Hunters, wine and queueing: A night at Welly Ball
It’s all fun and games until someone loses a Barbour
Traditions such as Raisin Weekend or May Dip are routinely singled out as quintessential St Andrean customs, for obvious reasons. Also deserving of a place on this list: Welly Ball.
A celebration of our rainy Scottish weather, the ball provides an excuse for comfortable footwear and, naturally, black tie. This past Saturday, over one thousand Welly-clad students ventured to Kinkell Byre for one of the most anticipated events of the semester.
Tables occupied every available space of the venue, from the dancefloor to the outside marquee, allowing guests to mingle as they searched for their seats. Shooting teams from across the country mixed with the St Andrews crowd, these initial introductions set to the musical stylings of JazzWorks, who played for the duration of the dinner.
The ambience was tinged with anticipation as hungry students filtered through the rooms, already buzzed from a gin shot reception.
Likely in response to last year’s complaints of a small meal, guests were treated to food immediately upon their arrival. Emily Fruit Crisps, Propercorn, and large bowls of salad awaited us at our table.
The spread was quickly joined by several bottles of wine, positioned around an inspired choice of centrepiece: a miniature Welly.
The meal itself was simple. In addition to the aforementioned salad, each table received healthy amounts of potatoes and roasted hog, both of which tasted marvellous. It would be difficult to justify the meal’s price tag, however, considering that it was essentially a one course dinner.
For £40, I expected more than a single plate of food. Presumably the markup was done with the goal of making a larger donation to this year’s charity, the Charlie Waller Memorial Trust.
Fortunately, what the meal lacked in food it made up for in wine, and the majority of guests appeared to be having a cracking time as the evening wore on.

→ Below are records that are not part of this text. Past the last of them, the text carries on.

O109 -3.24 3.33 18.43; H110 -4.06 3.77 18.19; Cl133 -0.75 4.76 19.11; H134 -2.56 3.97 18.76", "the path's end": "C73 -0.88 4.60 14.67; C82 -3.55 3.07 14.71; C83 -3.55 6.16 14.69; Si85 -2.66 4.62 15.26; O109 -3.98 1.93 18.93; H110 -4.57 2.42 18.32; Cl133 -2.61 4.64 17.35; H134 -3.55 2.60 19.47"}, "notes_on_the_results": {"doubts": ["At the saddle none of the step's own bonds is clearly forming or breaking: each is either well beyond a bond's length or little changed by the unstable mode, in which O109 moves most. So it's either a very loose saddle or that of another motion on the way, such as a group's turning. Values that rest on it are this path's, and a better path may lie lower."]}, "run_times": ["search for the step's paths with the learned potential PET-MAD and D3(BJ), 2 runs (134 atoms): 3,488 to 6,996 s each on 16 vCPUs (AMD EPYC).", "starts for a second search with the learned potential PET-MAD and D3(BJ), 2 runs (134 atoms): 456 to 516 s each on 8 vCPUs (AMD EPYC).", "searches for saddles and their ends with a learned potential, and not DFT, 2 runs (134 atoms): 89 to 120 s each on one shared H100.", "single points on a second search's paths with the learned potential PET-MAD and D3(BJ), 2 runs (134 atoms): 122 to 149 s each on 4 vCPUs (AMD EPYC).", "search for the lowest product with the learned potential PET-MAD and D3(BJ) (134 atoms): 554 s on 16 vCPUs (AMD EPYC).", "first guesses at the step's saddles with the learned potential PET-MAD and D3(BJ) (134 atoms): 670 s on 16 vCPUs (AMD EPYC).", "relaxations with a learned potential, and not DFT (131 atoms): 19 s on one shared H100.", "checks of the proposed structures with the learned potential PET-MAD and D3(BJ) (134 atoms): 23 s on 8 vCPUs (AMD EPYC).", "single points of a molecule or a capped cluster in HSE06-D3(BJ), ωB97M-V, r²SCAN+rVV10, in a triple-zeta basis, in PySCF, 5 runs (43 to 46 atoms): 417 to 580 s each on 32 vCPUs (AMD EPYC, Intel Xeon).", "single points of a molecule or a capped cluster in HSE06-D3(BJ), ωB97M-V, r²SCAN+rVV10, in a triple-zeta basis, in PySCF, 2 runs (2 to 3 atoms): 6 to 9 s each on 8 vCPUs (AMD EPYC)."]}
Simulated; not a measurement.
{"formula": "YMgCo", "space_group": "Cmcm", "property": "plasma frequency and Fermi velocity", "method": {"name": "r²SCAN", "program": "The DFT code and BoltzTraP2 26.3.1", "known_error": "In our tests on 28 metals, its plasma frequencies missed the measured ones by 13% in the median and were mostly too high, most of all in the magnets Fe and FeSn, at 1.7 and 2.6 times the measured."}, "notes": ["BoltzTraP2 interpolated the bands from 1632 irreducible k-points. The sums over the Fermi surface are at 300 K, without spin–orbit coupling. The plasma frequency is Drude's, unscreened. All electrons are taken to have one mean free path λ, which isn't calculated. Correlations that make electrons heavier are left out.", "These are the figures of the magnetic order that is given, and can change much with that order.", "The remaining notes are on the crystal's structure and ground state.", "r²SCAN puts the magnetic metals Cr, Fe and Co too low in energy beside many of their compounds, so one that has been made can seem unstable, most of all where that element is among its competing phases.", "r²SCAN can give a metal moments that are too large, or that the real one lacks, and can choose the wrong order."], "values": {"plasma_frequency_eV": 3.05, "rms_fermi_velocity_1e5_m_per_s": 4.36, "resistivity_times_mean_free_path_1e-16_ohm_m2": 25.0, "lowest_plasma_frequency_eV": 2.46, "highest_plasma_frequency_eV": 3.55, "resistivity_times_mean_free_path_along_best_axis_1e-16_ohm_m2": 19.2, "resistivity_times_mean_free_path_along_worst_axis_1e-16_ohm_m2": 31.1}, "structure": {"cell": {"a": 3.947, "b": 17.55, "c": 3.808}, "sites": [["Y", "4c", 0, 0.0888, 0.25], ["Mg", "4c", 0, 0.2969, 0.25], ["Co", "4c", 0, 0.4671, 0.25]], "relaxed_in": "r²SCAN", "starting_structure": "a calculated one from the Alexandria database"}, "ground_state": {"method": "r²SCAN", "program": "dft", "energy_above_hull_meV_per_atom": 14, "magnetic_order": "antiferromagnetic"}, "notes_on_the_results": {"notes": ["The plasma frequency is 3.55 eV along c, 3.03 along a and 2.46 along b, with a root mean square of 3.05. On their own k-mesh, these sums have 0.41 states per eV and atom at the Fermi level.", "The resistivity times λ is 19.2 × 10⁻¹⁶ Ω m² along c, 28.1 along a and 31.1 along b, with a harmonic mean of 25.0."]}, "run_times": {"this_property": ["r²SCAN single point with band energies, 9 runs (12 atoms, 360 k-points, spin-polarised): from 29 s (bands at 88 k-points) to 1.9 min (bands at 576 k-points) on 16 vCPUs (AMD EPYC), summing to 8.1 min.", "BoltzTraP2, band interpolation and Boltzmann transport, 4 runs (12 atoms): from 3 s (14 bands, 88 irreducible k-points) to 15 s (16 bands, 1,632 irreducible k-points) on 4 vCPUs (Intel Xeon), summing to 28 s.", "Together these used 2.2 vCPU-hours."]}}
molecule of NH₃", "lengths_Å": {"N154–H155": 1.01}, "stiff_vibrations_per_cm": [1663, 1665, 3449, 3570, 3574], "bonded_neighbours_Å": {"N154": "H156 1.01, H155 1.01, H157 1.01", "H155": "N154 1.01"}, "bader_charges_e": {"N154": -1.23, "H155": 0.41}, "homo_lumo_gap_eV": {"r²SCAN+rVV10": 6.21, "HSE06-D3(BJ)": 6.75}}, {"state": "the adsorbed complex", "is": "a minimum off the path, the lowest that was found before the step's heavy atoms react, which may lie at another site", "energy_eV": -1.82, "lengths_Å": {"N154–H153": 1.16, "F152–H153": 1.28, "N154–H155": 1.01, "F152–H141": 1.52, "F152–H148": 1.69}, "bonded_neighbours_Å": {"H141": "O138 1.01", "H148": "O145 0.98", "F152": "none", "H153": "N154 1.16", "N154": "H155 1.01, H156 1.02, H157 1.03, H153 1.16", "H155": "N154 1.01"}, "bader_charges_e": {"H141": 0.71, "H148": 0.72, "F152": -0.79, "H153": 0.63, "N154": -1.31, "H155": 0.49, "sum over the atoms from the gas": 0.06}, "gap_eV": {"r²SCAN+rVV10": 4.63, "HSE06-D3(BJ)": 5.0}, "dipole_e_Å": -0.38}, {"state": "the path's start", "is": "a minimum", "energy_eV": -1.66, "lengths_Å": {"Si85–F152": 4.89, "N154–H153": 1.15, "N94–H155": 2.82, "F152–H153": 1.32, "N154–H155": 1.02, "Si85–N94": 1.73}}, {"state": "saddle 1", "is": "a saddle", "energy_eV": -0.22, "lengths_Å": {"Si85–F152": 3.48, "N154–H153": 1.01, "N94–H155": 1.21, "F152–H153": 2.14, "N154–H155": 1.45, "Si85–N94": 1.82}, "angles_deg": {"H153–F152–Si85": 81, "N94–Si85–F152": 48, "F152–H153–N154": 113, "H155–N154–H153": 106, "N154–H155–N94": 176, "Si85–N94–H155": 98}, "imaginary_wavenumber_per_cm": 403, "bonded_neighbours_Å": {"Si85": "F149 1.65, F150 1.68, N79 1.78, N94 1.82, N99 1.93", "N94": "H155 1.21, Si91 1.80, Si85 1.82, Si88 1.88", "F152": "Si88 1.80", "H153": "N154 1.01", "N154": "H157 1.01, H153 1.01, H156 1.01", "H155": "N94 1.21"}, "bader_charges_e": {"Si85": 3.17, "N94": -2.14, "F152": -0.87, "H153": 0.48, "N154": -1.26, "H155": 0.52}, "gap_eV": {"r²SCAN+rVV10": 4.63, "HSE06-D3(BJ)": 5.0}, "dipole_e_Å": -0.34, "other_bonds_since_the_reactants": "Si88–F152 formed"}, {"state": "intermediate 1", "is": "a minimum", "energy_eV": -0.23, "lengths_Å": {"Si85–F152": 3.49, "N154–H153": 1.01, "N94–H155": 1.12, "F152–H153": 2.26, "N154–H155": 1.64, "Si85–N94": 1.84}, "other_bonds_since_the_reactants": "Si88–F152 formed"}, {"state": "intermediate 2", "is": "a minimum",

Oz Adari, local BNOC and Steve Fan’s campaign manager, exclusively told The Tab St Andrews: “I’ve seen a lot of balls in my time, and this one is by far the most pleasurable. I’m just having a fantastic night with all the men here.”
The transition from the dinner to the afterparty was a standout of the night, and a testament to the committee’s competence. Throughout the dinner, committee members maintained a constant presence, clearing plates or removing empty wine bottles.
As guests began to explore the venue and visit friends in the other rooms, the committee swiftly removed the tables, stacked the chairs, and filled the marquee with sofas. In what seemed like the blink of an eye, the dinner had vanished and the afterparty was in full swing.
Laurent de Cardeville, on the afterparty, writes: “It was a messy affair – charging in at sometime past ten to find utter chaos: from meeting a quantity of very boozed-up diners already on their way out, most with some partner draped across their shoulders and blowing burbling kisses left and right, to seeing various shirtless bravos downing red wine out of wellies, with the inevitable couple of lost lambs cruising aimlessly about Kinkell, and above all, an utterly packed and very active volcanic dancefloor.
A shocking sight to any sober observer. But that is the point: no afterparty-goer ever goes sober, or stays sober long, and that is its charm. It is a melting pot of sweaty wellies and many very merry jerries.
For all the fun had during both portions of the event, the night sadly ended on a grim note.
Survivors of the bus queues described the situation as an utter disaster, coming on the heels of a cloakroom that apparently devolved into a “free-for-all” as guests scrambled to retrieve their belongings. Many failed, their lost or forgotten coats unable to protect them from the bitter cold as they waited, some for nearly two hours, for the next available bus.
As always, it’s worth asking what the committee could have done to salvage the situation. Historically, queues at Kinkell have been reminiscent of the apocalypse; at night’s end, a seat on the bus suddenly becomes more valuable than the average Christmas Ball ticket.
Welly Ball, therefore, cannot be specifically blamed for what is a recurring problem at this venue. At this point, people really ought to take the time to brainstorm a more suitable exit strategy (have people sign up for buses in advance? get more buses? fewer buses? party buses? discuss).
The cloakroom situation, however, seems to be unique to this particular ball. The sheer number of lost or stolen belongings have overwhelmed the event page, with accusations flying of the committee’s irresponsibility in allowing the cloakroom to become so disorganised. There isn’t much advice to offer here, beyond a recommendation that, with Barbours and Canada Geese at stake, extra security would have been wise.
Some people may argue that wearing a £1000 jacket to a party in a barn might not be the best decision to begin with, but I suppose time makes fools of us all.